The project alliance model
Project alliances have become popular in recent years with many different forms of alliancing being used on a wide range of major projects, including road and rail infrastructure projects, dam upgrade and new dam projects, and water and gas pipeline projects.
The so-called ‘pure alliance’ model will typically include the following features:
- it is a contractual arrangement – unlike much ‘partnering’, which is more a means of management – and tends to be limited to a specific project – unlike many strategic alliances;
- the owner, contractor, designer and others combine to form an ‘alliance’; personnel and other resources are pooled and act as an integrated team and innovation is encouraged;
- good faith obligations apply and usually no bank guarantee security is provided;
- the alliance is controlled by an ‘alliance board’ or ‘alliance leadership team’ (ALT) and decisions are made on a ‘best-for-project’ basis;
- all participants are represented on the ALT, and unanimous decision making is required on the ALT, with only few exceptions;
- the parties adopt a ‘no blame, no disputes' regime and give mutual releases, again with only few exceptions (such as for wilful default and insolvency); this requires a ‘leap of faith’ ;
- essentially, it is a sophisticated ‘cost plus’ regime involving an ‘all for one, one for all’ approach in which the parties will all benefit from good performance and all suffer from poor performance against agreed targets;
- there is limited scope for adjustments to the target cost and target completion date (i.e. few ‘variation’ claims are permitted);
- the commercial objectives of the participants are aligned using a risk/reward regime involving gainshare/painshare in which actual performance is assessed against a range of agreed targets; the broad objective of the risk/reward regime is to incentivise the alliance participants to achieve outcomes that are better than ‘business-as-usual’ outcomes;
- importantly though, the worst outcome for non-owner alliance participants if the project outcomes are poor is usually that they will not be paid their margin (or ‘fee’) for corporate overheads and profit; all other costs will be borne by the owner.
A typical cost-based gainshare/painshare arrangement that focuses on comparing actual cost against target cost might look like the graph below.

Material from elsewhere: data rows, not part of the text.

Relaxed structures: ZnSe

A uniaxial stress strained ZnSe along [111]. Positive strain is tensile. The atoms and the rest of the lattice relaxed, so that the only stress is the imposed one.

ZnSe (F-43m), -2% uniaxial strain along [111], relaxed in PBEsol (VASP):
{"group": "R3m", "cell": {"a": 4.008, "c": 9.57}, "sites": [["Se", "3a", 0, 0, 0.7484], ["Zn", "3a", 0, 0, 0.0016]]}

ZnSe (F-43m), -1% uniaxial strain along [111], relaxed in PBEsol (VASP):
{"group": "R3m", "cell": {"a": 3.997, "c": 9.668}, "sites": [["Se", "3a", 0, 0, 0.7492], ["Zn", "3a", 0, 0, 0.0008]]}

ZnSe (F-43m), +1% uniaxial strain along [111], relaxed in PBEsol (VASP):
{"group": "R3m", "cell": {"a": 3.977, "c": 9.863}, "sites": [["Se", "3a", 0, 0, 0.2493], ["Zn", "3a", 0, 0, 0.0007]]}

ZnSe (F-43m), +2% uniaxial strain along [111], relaxed in PBEsol (VASP):
{"group": "R3m", "cell": {"a": 3.968, "c": 9.961}, "sites": [["Se", "3a", 0, 0, 0.7514], ["Zn", "3a", 0, 0, 0.9986]]}

ZnSe (F-43m), +2% uniaxial strain along [111], other dimensions held, relaxed in PBEsol (VASP):
{"group": "R3m", "cell": {"a": 3.987, "c": 9.961}, "sites": [["Se", "3a", 0, 0, 0.7511], ["Zn", "3a", 0, 0, 0.9989]]}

So-called ‘hybrid’ alliances occur where owners seek to ‘tone down’ some of the features of the ‘pure’ alliance. For example:
- by introducing a deadlock breaking procedure to deal with issues that cannot be resolved by unanimous agreement at the ALT or by giving the owner a casting vote on certain issues; or
- by broadening the exceptions to the ‘no blame, no disputes’ regime.
However, ‘toning down’ the pure alliance model may, in some cases, nullify opportunities that pure alliances are designed to provide. Why use a project alliance?
Why use a project alliance? Reasons may include:
- tight time constraints that do not permit more traditional methods to be used;
- lack of definition of project scope;
- project complexity may require more innovation and flexibility (encouraged by the absence of the usual risk of litigation);
- the ‘culture’ of the owner may be such that a non-adversarial, integrated, performance-based arrangement is a better ‘fit’; or
- the owner may not be able to afford, or may not wish to pay for, the ‘risk contingency’ that will be included in the price under more conventional delivery methods.
Challenges for the project alliance model
Certain features that are commonplace in project alliances – exposure of the owner to 100 per cent of the cost overrun risk if the ‘pain’ threshold of the other alliance participants is reached; unanimous decision making; and the ‘no blame, no disputes’ regime – will make the uptake of the project alliance model a challenge in cases where:
limited recourse financing is involved and the financiers require ‘hard’ guarantees on out-turn cost, completion dates and facility performance;
It is becoming increasingly popular to introduce a ‘sub-alliance’:
- below an upstream main alliance structure; or
- below an upstream traditional contract structure.
Depending on the project, sub-alliance structures can work well – but a number of issues need to be considered, including:
- if the sub-alliance arrangement involves an uncapped reimbursable cost component, will that increase the exposure of the upstream parties to cost over-runs (especially for the owner in the upstream alliance)?
- if the sub-alliance arrangement involves a ‘no blame, no disputes’ regime, will that diminish the rights of recourse of the upstream parties?
- where the upstream arrangement is a traditional contract structure, will the sub-alliance arrangement comply with any mandatory provisions of the upstream contract regarding subcontracts and subcontracting (e.g. requirements for collateral warranties, novation deeds or step-in rights)?
- will the sub-alliance arrangement prejudice any of the participants' insurances (e.g. by affecting an insurer's rights of subrogation)?
There is no ‘one size fits all’ when it comes to contracting strategies – there are many options.
The model that will best suit a particular project will depend upon a range of factors, including:
- the nature of the project and the risks involved;
- the time, cost, quality and performance parameters; and
- the skills, aims and needs of the project participants.
Taking a sensible and informed approach to the selection of the contracting model and the allocation of risk will enhance the prospects of success for a project.